I called her and told her, “Ella, where are you? You know how I can’t have this now.”
Her answer was, “Sorry, Mom, the air outside is nice and cool, and I felt like making a picture out here.”
That is my experience. Only twice and just for half an hour.
What do mothers whose daughters don’t answer them for over a year and three months feel?
They cannot get their breathing in order, eat, sleep, or fill the hole in their hearts. They are yet to get a happy ending to their story.
To that, I ask, in what kind of world do we have families among us who are powerless, anxious, with a vicious roulette running through their mind of who will live and who will die, tired of hearing promises, of disappointments and of yearning that scorches their very soul.
You want to reach out and touch your daughter or son, but you cannot. You want to walk all the way to Gaza and get them out yourself. You want to get into a warm bed and sleep a bit but cannot, for as long as they are not back in their own beds.
Rachel Goldberg-Pollin, mother of the kidnapped Hersh Goldberg-Pollin, took a loudspeaker aimed at Gaza, and her first words when she cried her heart out were, “Hersh, it’s Mama.”
Einav Zangauker cried out to Matan, “Hear my voice. Mom is on her way to get you out of there!”.
Practically, the children probably did not hear them, but as the song goes, “A person cries out for what he is missing. If nothing is missing, he won’t cry.”
Every mother is a hostage alongside her son or daughter.
Bond between mothers and daughters
Many words were said about the bond between mothers and daughters that goes with us throughout our lives, even after we grow up and become mothers, trying to be like our mothers, yet slightly different.
It’s a primal and eternal tribal bond of ancient wisdom and a journey of the soul.
Anyone who watched the movie The Braid could have noticed the jolting intensity surrounding the threads that bond us together.
Meirav Leshem Gonen showed us that she is Romi’s safe haven.
I look at the girls who returned from captivity and see in the subtle nuances of their demeanor that they absorbed resilience at home, which I believe made their time in Hell slightly easier.
I see in each and every hug of every mother and father of each child that returned from captivity that they themselves are the story their child told him or herself when in captivity, helping a bit to keep him or her from breaking up.
What goes through the minds of those mothers whose children have not yet returned when doubt sneaks into their hearts, wondering when and if this will happen?

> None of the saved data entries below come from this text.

Al 5.24 7.277 20.713
N 7.137 7.276 20.712
Al 10.206 7.276 20.713
N 12.101 7.277 20.715
Al 2.751 9.036 21.052
N 4.649 9.036 21.051
Al 7.723 9.036 21.051
N 9.619 9.036 21.052
Al 12.693 9.035 21.051
N 14.592 9.035 21.057
Al 0.264 4.341 21.737
N 2.162 4.343 21.726
Al 5.24 4.343 21.729
N 7.136 4.343 21.727
Al 10.205 4.343 21.729
N 12.101 4.343 21.73
Al 2.751 6.102 22.065
N 4.649 6.102 22.066
Al 7.723 6.103 22.067
N 9.619 6.103 22.067
Al 12.693 6.102 22.066
N 14.593 6.101 22.067
Al 0.262 9.623 22.75
N 2.162 9.622 22.746
Al 5.235 9.622 22.747
N 7.134 9.622 22.746
Al 10.207 9.622 22.747
N 12.107 9.623 22.746
Al 2.752 3.171 23.08
N 4.648 3.172 23.082
Al 7.724 3.171 23.08
N 9.62 3.171 23.083
Al 12.695 3.171 23.081
N 14.592 3.171 23.089
Al 0.263 6.689 23.76
N 2.162 6.686 23.759
Al 5.236 6.689 23.759
N 7.134 6.687 23.76
Al 10.209 6.689 23.759
N 12.107 6.687 23.76
Al 2.751 8.445 24.096
N 4.648 8.447 24.101
Al 7.724 8.445 24.096
N 9.621 8.447 24.101
Al 12.697 8.445 24.096
N 14.594 8.447 24.102
Al 0.265 3.755 24.784
N 2.157 3.76 24.773
Al 5.238 3.755 24.78
N 7.13 3.76 24.773
Al 10.21 3.755 24.78
N 12.102 3.76 24.774
Al 2.753 5.513 25.118
N 4.644 5.512 25.113
Al 7.726 5.514 25.118
N 9.616 5.512 25.113
Al 12.698 5.513 25.118
N 14.589 5.512 25.114
Al 0.268 9.04 25.801
N 2.155 9.034 25.791
Al 5.241 9.04 25.799
N 7.127 9.034 25.791
Al 10.213 9.04 25.799
N 12.1 9.034 25.791
Al 2.738 10.783 26.097
N 4.658 10.786 26.105
Al 7.71 10.784 26.097
N 9.63 10.786 26.105
Al 12.683 10.784 26.098
N 14.603 10.786 26.108
Al 0.253 6.131 26.786
N 2.168 6.117 26.788
Al 5.226 6.13 26.785
N 7.141 6.117 26.788
Al 10.198 6.13 26.785
N 12.114 6.117 26.788
Al 2.739 7.849 27.122
Al 7.712 7.849 27.121
Al 12.684 7.849 27.122
N 4.654 7.861 27.127
N 9.626 7.861 27.127
N 14.599 7.861 27.128

The defect with the wall at one place (Al161GaN162), relaxed in r2SCAN+rVV10:
324
Lattice="14.9181 0 0 0 8.2116 0 -0.0002 2.931 27.5021" pbc="T T T"
N 2.643 0.24 0.374
N 7.616 0.24 0.374
N 12.588 0.239 0.374
Al 4.558 0.252 0.38
Al 9.53 0.252 0.38
Al 14.503 0.252 0.379
N 0.156 1.984 0.711
Al 2.071 1.971 0.716
N 5.129 1.984 0.714
Al 7.044 1.971 0.717
N 10.101 1.984 0.714
Al 12.016 1.97 0.716
N 2.639 5.526 1.396
Al 4.559 5.529 1.405
N 7.612 5.526 1.397
Al 9.532 5.529 1.405
N 12.584 5.526 1.397
Al 14.505 5.529 1.404
N 0.169 7.278 1.71
Al 2.056 7.272 1.702
N 5.142 7.279 1.711
Al 7.029 7.272 1.702
N 10.115 7.279 1.711
Al 12.002 7.272 1.702
N 2.653 2.589 2.387
Al 4.544 2.588 2.384
N 7.626 2.589 2.388
Al 9.516 2.588 2.384
N 12.598 2.589 2.388
Al 14.489 2.587 2.38
N 0.167 4.34 2.727
Al 2.059 4.346 2.722
N 5.14 4.341 2.729
Al 7.031 4.346 2.722
N 10.112 4.341 2.729
Al 12.004 4.345 2.722
N 2.648 7.866 3.401
Al 4.545 7.868 3.406
N 7.621 7.865 3.401
Al 9.518 7.868 3.406
N 12.594 7.865 3.401
Al 14.491 7.867 3.405
N 0.163 1.415 3.735
Al 2.061 1.413 3.742
N 5.136 1.414 3.741
Al 7.033 1.412 3.742
N 10.107 1.415 3.742
Al 12.005 1.412 3.742
N 2.649 4.929 4.419
Al 4.545 4.93 4.422
N 7.622 4.93 4.419
Al 9.518 4.93 4.422
N 12.594 4.929 4.42
Al 14.491 4.928 4.42
N 0.163 6.687 4.752
Al 2.063 6.69 4.755
N 5.136 6.69 4.755
Al 7.034 6.69 4.754
N 10.107 6.69 4.756
Al 12.007 6.69 4.755
N 2.654 2.001 5.433
Al 4.55 2 5.434
N 7.619 1.999 5.435
Al 9.515 1.999 5.434
N 12.593 1.998 5.436
Al 14.491 2.001 5.426
N 0.163 3.758 5.775
Al 2.062 3.758 5.775
N 5.137 3.759 5.775
Al 7.033 3.759 5.774
N 10.106 3.758 5.776
Al 12.004 3.758 5.776
N 2.654 7.274 6.449
Al 14.491 7.272 6.444
Al 4.55 7.276 6.451
N 7.619 7.276 6.45
Al 9.515 7.275 6.45
N 12.593 7.278 6.45
N 0.179 0.812 6.747
Al 2.071 0.824 6.785
N 5.135 0.825 6.79
Al 7.033 0.825 6.79
N 10.098 0.824 6.786
Al 11.993 0.823 6.782
N 2.653 4.346 7.466
Al 4.549 4.345 7.468
N 7.619 4.344 7.468
Al 9.515 4.346 7.468
N 12.593 4.345 7.469
Al 14.491 4.353 7.465
N 0.163 6.11 7.805
Al 2.063 6.105 7.806
N 5.137 6.104 7.807
Al 7.032 6.104 7.806
N 10.106 6.105 7.807
Al 12.004 6.106 7.806
N 2.648 1.411 8.484
Al 4.548 1.411 8.484
N 7.62 1.411 8.484
Al 9.518 1.411 8.484
N 12.536 1.411 8.484
Ga 14.485 1.411 8.484
N 0.179 3.215 8.832
Al 2.071 3.175 8.824
N 5.135 3.171 8.824
Al 7.033 3.171 8.823
N 10.098 3.175 8.825
Al 11.993 3.179 8.825
N 2.654 6.686 9.501
Al 4.55 6.689 9.501
N 7.619 6.689 9.501
Al 9.515 6.688 9.502
N 12.593 6.69 9.501
Al 14.492 6.682 9.504
Al 2.071 8.447 9.842
N 5.135 8.45 9.839
Al 7.033 8.45 9.839
N 10.098 8.447 9.842
Al 11.993 8.445 9.844
N 0.179 8.421 9.873
N 2.654 3.758 10.52
Al 4.55 3.758 10.519
N 7.619 3.757 10.518
Al 9.515 3.758 10.519
N 12.593 3.757 10.517
Al 14.491 3.761 10.525
N 0.164 5.516 10.863
Al 2.062 5.516 10.857
N 5.136 5.518 10.858
Al 7.032 5.517 10.857
N 10.107 5.517 10.857
Al 12.005 5.517 10.857
N 2.654 9.036 11.535
Al 4.55 9.036 11.534
N 7.619 9.036 11.533
Al 9.516 9.035 11.535
N 12.593 9.035 11.532
Al 14.491 9.034 11.543
N 0.163 2.582 11.873
Al 2.062 2.583 11.872
N 5.136 2.584 11.873
Al 7.033 2.584 11.873
N 10.106 2.583 11.871
Al 12.004 2.583 11.871
N 2.649 6.104 12.552
Al 4.548 6.103 12.553
N 7.622 6.103 12.552
Al 9.52 6.103 12.553
N 12.594 6.104 12.551
Al 14.494 6.104 12.555
N 0.163 7.864 12.895
Al 2.06 7.864 12.886
N 5.136 7.864 12.889
Al 7.032 7.863 12.886
N 10.107 7.864 12.888
Al 12.004 7.864 12.886
N 2.648 3.168 13.566
Al 4.546 3.17 13.565
N 7.622 3.168 13.566
Al 9.519 3.17 13.565
N 12.594 3.167 13.565
Al 14.492 3.17 13.566
N 0.162 4.928 13.908
Al 2.059 4.926 13.902
N 5.135 4.928 13.907
Al 7.031 4.926 13.901
N 10.107 4.928 13.906
Al 12.004 4.926 13.901
Al 4.545 8.448 14.586
Al 9.518 8.448 14.586
Al 14.49 8.448 14.589
N 2.654 8.453 14.58
N 7.626 8.453 14.579
N 12.598 8.453 14.579
N 0.166 1.993 14.92
Al 2.057 1.995 14.924
N 5.139 1.993 14.919
Al 7.03 1.995 14.923
N 10.112 1.993 14.919
Al 12.002 1.995 14.923
N 2.655 5.515 15.597
Al 4.542 5.522 15.605
N 7.628 5.515 15.596
Al 9.515 5.522 15.605
N 12.601 5.515 15.596
Al 14.488 5.521 15.606
N 0.152 7.267 15.913
Al 2.073 7.265 15.904
N 5.125 7.268 15.911
Al 7.045 7.265 15.903
N 10.098 7.268 15.911
Al 12.018 7.265 15.903
N 2.642 2.599 16.594
Al 4.557 2.612 16.591
N 7.615 2.598 16.593
Al 9.53 2.612 16.591
N 12.587 2.598 16.593
Al 14.503 2.612 16.592
N 0.156 4.342 16.934
Al 2.071 4.33 16.927
N 5.129 4.342 16.933
Al 7.044 4.33 16.927
N 10.102 4.342 16.933
Al 12.016 4.33 16.927
Al 0.257 7.876 17.69
N 2.171 7.864 17.684
Al 5.229 7.876 17.689
N 7.144 7.864 17.683
Al 10.202 7.876 17.689
N 12.116 7.864 17.683
Al 2.743 9.595 18.026
N 4.658 9.608 18.024
Al 7.716 9.595 18.026
N 9.631 9.608 18.023
Al 12.688 9.595 18.026
N 14.603 9.608 18.024
Al 0.255 4.942 18.714
N 2.175 4.939 18.705
Al 5.228 4.942 18.713
N 7.148 4.939 18.705
Al 10.2 4.941 18.713
N 12.12 4.939 18.705
Al 2.758 6.685 19.011
N 4.645 6.691 19.02
Al 7.731 6.685 19.011
N 9.617 6.691 19.02
Al 12.703 6.685 19.011
N 14.59 6.691 19.021
Al 0.27 10.212 19.694
N 2.161 10.213 19.698
Al 5.243 10.212 19.694
N 7.134 10.213 19.698
Al 10.216 10.212 19.694
N 12.107 10.213 19.698
Al 2.756 3.758 20.03
N 4.647 3.754 20.037
Al 7.728 3.758 20.03
N 9.62 3.754 20.037
Al 12.701 3.758 20.03
N 14.592 3.753 20.037
Al 0.269 7.28 20.715
N 2.166 7.278 20.71
Al 5.242 7.28 20.715
N 7.138 7.278 20.71
Al 10.214 7.28 20.715
N 12.111 7.278 20.71
Al 2.754 9.036 21.052
N 4.652 9.039 21.052
Al 7.726 9.036 21.052
N 9.624 9.039 21.052
Al 12.699 9.036 21.052
N 14.597 9.039 21.052
Al 0.268 4.342 21.731
N 2.165 4.342 21.727
Al 5.241 4.342 21.731
N 7.138 4.342 21.727
Al 10.213 4.342 21.73
N 12.11 4.342 21.727
Al 2.752 6.103 22.063
N 4.652 6.102 22.064
Al 7.725 6.103 22.063
N 9.624 6.102 22.064
Al 12.698 6.103 22.063
N 14.597 6.102 22.064
Al 0.266 9.622 22.747
N 2.165 9.623 22.746
Al 5.239 9.622 22.747
N 7.138 9.623 22.746
Al 10.211 9.622 22.747
N 12.11 9.623 22.746
Al 2.754 3.171 23.079
N 4.651 3.171 23.083
Al 7.727 3.171 23.079
N 9.624 3.171 23.083
Al 12.7 3.171 23.079
N 14.597 3.171 23.082
Al 0.267 6.689 23.757
N 2.165 6.686 23.758
Al 5.24 6.689 23.757
N 7.138 6.686 23.758
Al 10.213 6.689 23.757
N 12.11 6.686 23.758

There are mothers who cannot leave their homes to face the harsh world outside; their fragile inner world is engaged in a constant struggle with the new life imposed on them, and they cannot contain the evil and cruelty that have landed on them, so they curl up for the sake of self-preservation. There are those who made the struggle into a crusade. Some sway between despair and hope and somehow manage to run between the raindrops, and others are flowing incorrigible optimism, which they wear as armor plating.
One way or the other, not only is each way legitimate, but each mother conveys to her offspring in her own unique way a message, “I am here, waiting for you.”
It is for good reason that a mother is assigned to be the first to meet her daughter upon return from captivity. I suppose that this stems from that primal moment of connection to the person who has introduced this life to the world, in the sense of rebirth and the capability of creating a new reality at that moment.
Needless to say, while I am focusing on the mothers and trying to portray their journey through the darkness, the bleeding hearts of fathers, siblings, husbands, wives, and anyone waiting for a loved one know no rest either. Watching how the girls who have returned cling to their fathers is enough for us to understand what they see as a safe haven.
Every friend surrounding me this week told me how, during these days, she cannot avoid thinking about the families of those who were left behind.
We have this internal mechanism of stimulation, allowing us to make a sudden transition from the euphoria of those who got released to the abyss of frustration for those who are still there in captivity.
In a way, this is even reflected in the tears of joy for those who returned, which are mixed with tears of sadness for all those who are still there.
And it is at the tips of our fingers. How can we not lose our minds in the meantime?
Once, I lost track of a little girl in an amusement park. I got stressed, but deep inside, I knew that in Israel, children are not abducted, and indeed, after a few minutes of searching, it was over.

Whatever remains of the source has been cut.